If $M$ is p.d with $M^{-1}=\pmatrix{A&B\\C&D}^{-1}=\pmatrix{P&Q\\R&S}$, then $P-A^{-1}$ is n.n.d.

Question

Let $M$ be a real positive definite matrix such that $M^{-1}=\pmatrix{A&B\\C&D}^{-1}=\pmatrix{P&Q\\R&S}$, where $A$ is a square matrix. Then show that $P-A^{-1}$ is non-negative definite.

As $M$ is p.d, it is invertible. As principal minors of $M$ should be positive we have,

$\det(A)>0$ and $\det(M)=\det(A)\det(D-CA^{-1}B)>0$ (assuming all matrices have orders so that $D-CA^{-1}B$ is square), thus implying $A$ and $D-CA^{-1}B$ are both invertible.

Now using the formula for inverse of block matrices,

$P=A^{-1}+A^{-1}BF^{-1}CA^{-1}$ where $F=D-CA^{-1}B$.

$\implies P-A^{-1}=A^{-1}BF^{-1}CA^{-1}$.

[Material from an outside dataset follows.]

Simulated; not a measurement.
{"material": "P6₃/mmc Sr(0001) on R3m ZrCl₂(0001)", "family": "metals on semiconductors and insulators", "design": {"substrate": "ZrCl2", "film": "Sr", "fit": 1}, "method": "One abrupt interface between two stoichiometric slabs in vacuum, at 0 K, with the film strained to the substrate. Indices are on the axes of each space group's standard setting. Each crystal was relaxed beforehand in r²SCAN+rVV10 in VASP. The learned potential PET-MAD ranked its faces and endings, and with D3 chose the arrangement, and but for magnetic metals and some other magnets set the film's thinning and inner displacements and each slab's far face, which DFT holds as they are. r²SCAN+rVV10 in our DFT code (PAW, 480 eV, dipole correction) relaxed up to 6 Å on each side of the interface, and the same atoms of each slab alone, for up to three pairs of endings. The values are those of the pair with the highest work of separation less the cost of its two cuts, which is the potential's less what the bare slabs gain in DFT. Band edges are those of the unstrained bulk crystals in HSE06, plus any spin–orbit shift from r²SCAN in VASP, lined up by the atoms' potentials in each slab's middle, and followed to the interface along any field there.", "check_against_measurements": {"summary": "The barriers were compared with published measurements on 249 pairs, whatever face was measured and with a pair's two barriers related by its measured gap, and were 0.45 eV off for electrons and 0.53 for holes (root mean square), with the largest misses on wide gaps. Their differences between two substrates under one metal beat predicting none, though for electrons only narrowly without the gaps of over 5 eV, but those between two metals on one substrate didn't: they were 0.44 eV off against 0.38, though 70% of those measured at 0.2 eV or more had the right sign. The works were compared with those of 62 pairs, mostly from liquid drops on ceramics or glass and then raised by 28% (the median by which the solid metals' calculated surface energies exceed their liquids' measured surface tensions), and were 0.76 J/m² too high on average, most of all on nitrides, SiC and diamond, and their differences were worse than predicting none (1.04 against 0.54 J/m²). The dipole is unchecked. Where two metals' barriers were calculated to differ by 0.65 eV or more, the measured difference was typically a third of that, so a ranking of metals is the calculation's, and may not hold in real contacts. The 25 electron barriers that were calculated at 0.6 eV or less, with 1.5 eV or more for holes, were 0.5 eV too low on average. About a fifth of the library was added after this comparison: most of its magnets, ordered alloys and semimetals, every crystal of over 24 atoms, and those with Pr, Nd or a noble gas. Eleven electron barriers with those metals, seven of them Cr's, were then 0.77 eV off, or 0.43 without Cr on BN, which was 2.2 eV too low. Three more were stopped unfinished.", "properties": {"electron barrier": {"bar": "missed, with an error in a change of substrate of 0.63 eV, against a bar of 0.40 and 1.31 for predicting no change", "least_change_taken_as_resolved": "0.65 eV"}, "hole barrier": {"bar": "missed, with an error in a change of substrate of 0.80 eV, against a bar of 0.40 and 1.71 for predicting no change", "least_change_taken_as_resolved": "0.8 eV"}}, "failed": {"a barrier's change between two metals on one substrate": "an error of 0.44 eV, against a bar of 0.40 and 0.38 for predicting no change", "work of separation": "an error in a change of 1.04 J/m², against a bar of 0.45 and 0.54 for predicting no change"}}, "known_limit": "Against measurements of liquid metals on crystals with a gap, this method's works of separation did worse than predicting no change. They are those of ideal, clean faces, and can be many times the measured ones, above all on diamond, SiC and nitrides. Our DFT code often warns that a k-mesh, which is shifted off Γ, lacks the crystal's symmetry. For 107 bulk crystals with that warning, the HSE06 gaps were within 0.1 eV of VASP's. Its effect on the slabs is untested.", "warnings": ["Nothing tests how far the two crystals would react in time, or whether this interface could be grown. Other faces, endings or oxygen contents can give very different values."], "substrate": {"formula": "ZrCl2", "space_group": "R3m", "lattice_lengths_A": [3.389, 3.389, 19.423], "face": "(0001)", "cells_in_the_ending": 1, "outer_planes_before_relaxing": "Cl, Zr at 1.7 Å", "on_the_relaxed_bare_face": "each element's outermost atom lies at a depth of 0.0 Å for Cl and 1.7 Å for Zr", "hse06_gap_eV": 1.37, "r2scan_rvv10_gap_without_spin_orbit_coupling_eV": 1.02, "spin_orbit_coupling_included": true, "bare_ionisation_energy_eV": 4.35, "bare_electron_affinity_eV": 2.99}, "film": {"formula": "Sr", "space_group": "P6_3/mmc", "lattice_lengths_A": [4.275, 4.275, 7.102], "face": "(0001)", "cells_in_the_ending": 1, "outer_planes_before_relaxing": "Sr, Sr at 3.6 Å", "note": "The lattice lengths are the unstrained crystal's, and the bare levels the strained film's.", "bare_work_function_eV": 2.61}, "fit": "4 cells of Sr(0001) on 7 of ZrCl₂(0001), with [2-1-10] along [41-50], in 69.6 Å² and 100 atoms; the film is strained by +4.9% and +4.9% in the plane and −1.9% along its normal", "values": {"electron_barrier_eV": 0.51, "hole_barrier_eV": 0.86, "work_of_separation_J_per_m2": 0.39, "shortest_distance_across_A": 3.02, "interface_dipole_eV": -0.88}, "standard_errors": {}, "definitions": {"electron_barrier_eV": "The substrate's conduction edge less the Fermi level.", "hole_barrier_eV": "The Fermi level less the substrate's valence edge.", "work_of_separation_J_per_m2": "The energy to part the interface into two relaxed slabs, with the film still strained.", "shortest_distance_across_A": "The shortest distance between an atom of the substrate and one of the film.", "interface_dipole_eV": "How far joining raises the film's levels against the substrate's, from where a common vacuum level puts them."}, "search": ["the learned potential PET-MAD, with D3's dispersion, relaxed 32 placings, and has a work of separation of 0.51 J/m² for this one", "ZrCl₂ ends, before relaxing and in one cell of its face, in Cl, Zr at 1.7 Å", "Sr ends, before relaxing and in one cell of its face, in Sr, Sr at 3.6 Å"], "other_endings": [], "bonding": "shortest distance across 3.02 Å (Sr–Cl, the film's atom first); contacts within 1.17 times their covalent radii and 0.7 Å of both atoms' shortest: Sr–Cl 10.1 per nm² at 3.02–3.21 Å", "structure": {"cell_A": [[-1.694, 8.805, 0.0], [-6.778, -5.87, 0.0], [0.0, 0.0, 50.4]], "symbols": "Cl Zr Cl Cl Zr Cl Cl Zr Cl Cl Zr Cl Cl Zr Cl Cl Zr Cl Cl Zr Cl Cl Zr Cl Cl Zr Cl Cl Zr Cl Cl Zr Cl Cl Zr Cl Cl Zr Cl Cl Zr Cl Cl Zr Cl Cl Zr Cl Cl Zr Cl Cl Zr Cl Cl Zr Cl Cl Zr Cl Cl Zr Cl Cl Zr Cl Cl Zr Cl Cl Zr Cl Cl Zr Cl Cl Zr Cl Cl Zr Cl Cl Zr Cl Sr Sr Sr Sr Sr Sr Sr Sr Sr Sr Sr Sr Sr Sr Sr Sr", "substrate_atoms": 84, "positions_from_the_learned_potential_A": [[-3.39, -1.96, 7.31], [-3.39, 0.0, 9.03], [-3.39, -1.96, 10.74], [-3.39, -0.0, 13.77], [-5.08, -0.98, 15.48], [-5.08, -2.93, 17.19], [-5.08, -0.98, 20.24], [-3.39, -1.96, 21.95], [-5.08, -0.98, 23.67], [-3.39, -1.95, 26.68], [-3.39, 0.01, 28.41], [-3.4, -1.94, 30.21], [-5.08, 0.98, 7.31], [-5.08, 2.93, 9.03], [-5.08, 0.98, 10.74], [-5.08, 2.93, 13.77], [-6.78, 1.96, 15.48], [-6.78, 0.0, 17.19], [-6.78, 1.96, 20.24], [-5.08, 0.98, 21.95], [-6.78, 1.96, 23.67], [-5.08, 0.99, 26.68], [-5.08, 2.95, 28.4], [-5.08, 0.99, 30.21], [-1.69, 0.98, 7.31], [-1.7, 2.93, 9.03], [-1.69, 0.98, 10.74], [-1.69, 2.93, 13.77], [-3.39, 1.96, 15.48], [-3.39, 0.0, 17.19], [-3.39, 1.96, 20.24], [-1.69, 0.98, 21.95], [-3.39, 1.96, 23.67], [-1.7, 0.99, 26.68], [-1.7, 2.95, 28.41], [-1.7, 0.98, 30.21], [-3.39, 3.91, 7.31], [-3.39, 5.87, 9.03], [-3.39, 3.91, 10.74], [-3.39, 5.87, 13.77], [-5.08, 4.89, 15.48], [-5.08, 2.93, 17.19], [-5.08, 4.89, 20.24], [-3.39, 3.91, 21.95], [-5.08, 4.89, 23.67], [-3.39, 3.93, 26.68], [-3.39, 5.88, 28.41], [-3.39, 3.93, 30.21], [-6.78, 3.91, 7.31], [-5.08, -2.93, 9.03], [-6.78, 3.91, 10.74], [-5.08, -2.93, 13.77], [-6.78, -3.91, 15.48], [-8.47, 2.93, 17.19], [-6.78, -3.91, 20.24], [-6.78, 3.91, 21.95], [-6.78, -3.91, 23.67], [-6.78, 3.93, 26.68], [-5.09, -2.92, 28.4], [-6.78, 3.92, 30.15], [-6.78, -1.96, 7.31], [-6.78, 0.0, 9.03], [-6.78, -1.96, 10.74], [-6.78, -0.0, 13.77], [-1.69, 4.89, 15.48], [-1.69, 2.93, 17.19], [-1.69, 4.89, 20.24], [-6.78, -1.96, 21.95], [-1.69, 4.89, 23.67], [-6.78, -1.95, 26.68], [-6.78, 0.01, 28.41], [-6.78, -1.95, 30.21], [-1.69, 6.85, 7.31], [-0.0, 0.0, 9.03], [-1.69, 6.85, 10.74], [-1.69, 8.8, 13.77], [-1.69, -0.98, 15.48], [-3.39, 5.87, 17.19], [-1.69, -0.98, 20.24], [-1.69, 6.85, 21.95], [-1.69, -0.98, 23.67], [-1.7, 6.85, 26.68], [-0.01, 0.01, 28.4], [-1.69, 6.86, 30.21], [-7.63, 1.53, 43.09], [-5.94, -0.42, 39.7], [-7.63, 1.49, 36.26], [-5.94, -0.44, 32.83], [-6.78, -2.87, 43.09], [-6.78, 3.98, 39.7], [-6.79, -2.87, 36.26], [-6.77, 3.96, 33.09], [-4.24, 4.47, 43.09], [-2.55, 2.51, 39.7], [-4.2, 4.45, 36.26], [-2.52, 2.49, 32.83], [-3.39, 0.06, 43.09], [-3.39, 6.91, 39.7], [-3.39, 0.05, 36.2], [-3.39, 6.88, 32.83]], "relaxed_positions_A": [[-3.39, -1.96, 7.31], [-3.39, 0.0, 9.03], [-3.39, -1.96, 10.74], [-3.39, 0.0, 13.77], [-5.08, -0.98, 15.48], [-5.08, -2.93, 17.19], [-5.08, -0.98, 20.24], [-3.39, -1.96, 21.95], [-5.08, -0.98, 23.67], [-3.39, -1.94, 26.68], [-3.39, 0.01, 28.4], [-3.4, -1.94, 30.2], [-5.08, 0.98, 7.31], [-5.08, 2.93, 9.03], [-5.08, 0.98, 10.74], [-5.08, 2.93, 13.77], [-6.78, 1.96, 15.48], [-6.78, 0.0, 17.19], [-6.78, 1.96, 20.24], [-5.08, 0.98, 21.95], [-6.78, 1.96, 23.67], [-5.08, 0.98, 26.67], [-5.07, 2.94, 28.39], [-5.08, 0.99, 30.2], [-1.69, 0.98, 7.31], [-1.7, 2.93, 9.03], [-1.69, 0.98, 10.74], [-1.69, 2.93, 13.77], [-3.39, 1.96, 15.48], [-3.39, 0.0, 17.19], [-3.39, 1.96, 20.24], [-1.69, 0.98, 21.95], [-3.39, 1.96, 23.67], [-1.7, 0.99, 26.68], [-1.7, 2.95, 28.4], [-1.7, 0.98, 30.2], [-3.39, 3.91, 7.31], [-3.39, 5.87, 9.03], [-3.39, 3.91, 10.74], [-3.39, 5.87, 13.77], [-5.08, 4.89, 15.48], [-5.08, 2.93, 17.19], [-5.08, 4.89, 20.24], [-3.39, 3.91, 21.95], [-5.08, 4.89, 23.67], [-3.38, 3.93, 26.68], [-3.39, 5.89, 28.4], [-3.4, 3.93, 30.2], [-6.78, 3.91, 7.31], [-5.08, -2.93, 9.03], [-6.78, 3.91, 10.74], [-5.08, -2.93, 13.77], [-6.78, -3.91, 15.48], [-8.47, 2.93, 17.19], [-6.78, -3.91, 20.24], [-6.78, 3.91, 21.95], [-6.78, -3.91, 23.67], [-6.78, 3.92, 26.69], [-5.08, -2.91, 28.4], [-6.78, 3.92, 30.15], [-6.78, -1.96, 7.31], [-6.78, 0.0, 9.03], [-6.78, -1.96, 10.74], [-6.78, 0.0, 13.77], [-1.69, 4.89, 15.48], [-1.69, 2.93, 17.19], [-1.69, 4.89, 20.24], [-6.78, -1.96, 21.95], [-1.69, 4.89, 23.67], [-6.78, -1.94, 26.68], [-6.78, 0.01, 28.4], [-6.78, -1.96, 30.21], [-1.69, 6.85, 7.31], [-0.0, 0.0, 9.03], [-1.69, 6.85, 10.74], [-1.69, 8.8, 13.77], [-1.69, -0.98, 15.48], [-3.39, 5.87, 17.19], [-1.69, -0.98, 20.24], [-1.69, 6.85, 21.95], [-1.69, -0.98, 23.67], [-1.69, 6.85, 26.68], [-0.01, 0.0, 28.4], [-1.69, 6.86, 30.2], [-7.63, 1.49, 43.11], [-5.94, -0.47, 39.72], [-7.64, 1.49, 36.3], [-5.96, -0.43, 32.9], [-6.79, -2.92, 43.11], [-6.79, 3.93, 39.72], [-6.79, -2.86, 36.3], [-6.77, 3.96, 33.17], [-4.24, 4.42, 43.11], [-2.55, 2.47, 39.72], [-4.2, 4.45, 36.3], [-2.52, 2.5, 32.9], [-3.4, 0.02, 43.11], [-3.4, 6.87, 39.72], [-3.39, 0.05, 36.23], [-3.39, 6.88, 32.9]], "largest_force_eV_per_A": 0.026}, "run_times": ["structure search with the learned potential PET-MAD and D3 (100 atoms): 101 s on 16 vCPUs (AMD EPYC).", "r²SCAN+rVV10 potentials and edges of a bulk crystal in our DFT code (3 atoms): 5 s on 16 vCPUs (AMD EPYC).", "HSE06 band edges of a bulk crystal in our DFT code (3 atoms): 15 s on 16 vCPUs (Intel Xeon).", "r²SCAN+rVV10 relaxation of a slab in our DFT code, 3 runs (16 to 100 atoms): 14 to 97 s each on 16 vCPUs (Intel Xeon).", "r²SCAN+rVV10 single point of a slab in our DFT code, 2 runs (84 to 100 atoms): 78 to 165 s each on 16 vCPUs (Intel Xeon).", "r²SCAN+rVV10 single point of a slab in our DFT code (16 atoms): 31 s on 16 vCPUs (Intel Xeon)."]}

I don't see why this has to be n.n.d. Possibly I am missing something obvious.

Answer 1

If $M$ is a symmetric matrix, then we have $$ P-A^{-1}=A^{-1}BF^{-1}CA^{-1} = [A^{-1}B]F^{-1}[A^{-1}B]^T $$ Since $F^{-1}$ is (symmetric and) positive definite, the matrix $QF^{-1}Q^T$ (where $Q = A^{-1}B$) must be (symmetric and) non-negative definite.

Answer 2

the positive definite feature is defined for symmetric matrices in most texts. I guess for your problem too. In order M to be symmetric $A$ and $D$ should be symmetric and you should have $C=B^T$.So you can write $M$ as follows: $$ \begin{bmatrix} A & B\\ B^T & D\\ \end{bmatrix} $$ You should study Schur complement.The matrix M is positive definite if and only if the schur complement of $M$ relative to $A$ is positive definite. This schur complement is defined as follows: $X/A=D-B^TA^{-1}B$ Since M is positive definite$X/A=D-B^TA^{-1}B$ is positive definie. Now it is easy to answer your question. as you have mentioned
$$P-A^{-1}=A^{-1}BF^{-1}CA^{-1}=A^{-1}BF^{-1}B^{T}A^{-1}$$ in which $F=D-CA^{-1}B=D-B^{T}A^{-1}B$ is positive definite. Here you should know that if a matrix is positive definite its inverse is positive definite too. So $F^{-1}$ is positive definite.Now consider the vector $x$. By constituting quadratic form for $P-A^{-1}$ we have: $$x^{T}(P-A^{-1})x=x^{T}A^{-1}BF^{-1}B^{T}A^{-1}x=(B^{T}A^{-1}x)^{T}F^{-1}(B^{T}A^{-1}x)\ge 0$$.The $\ge$ sign is written by using the positive definite property of $F^{-1}$ Take care that $A^{-1}$ is symmetric too.So $P-A^{-1}$ is positive semi-definite.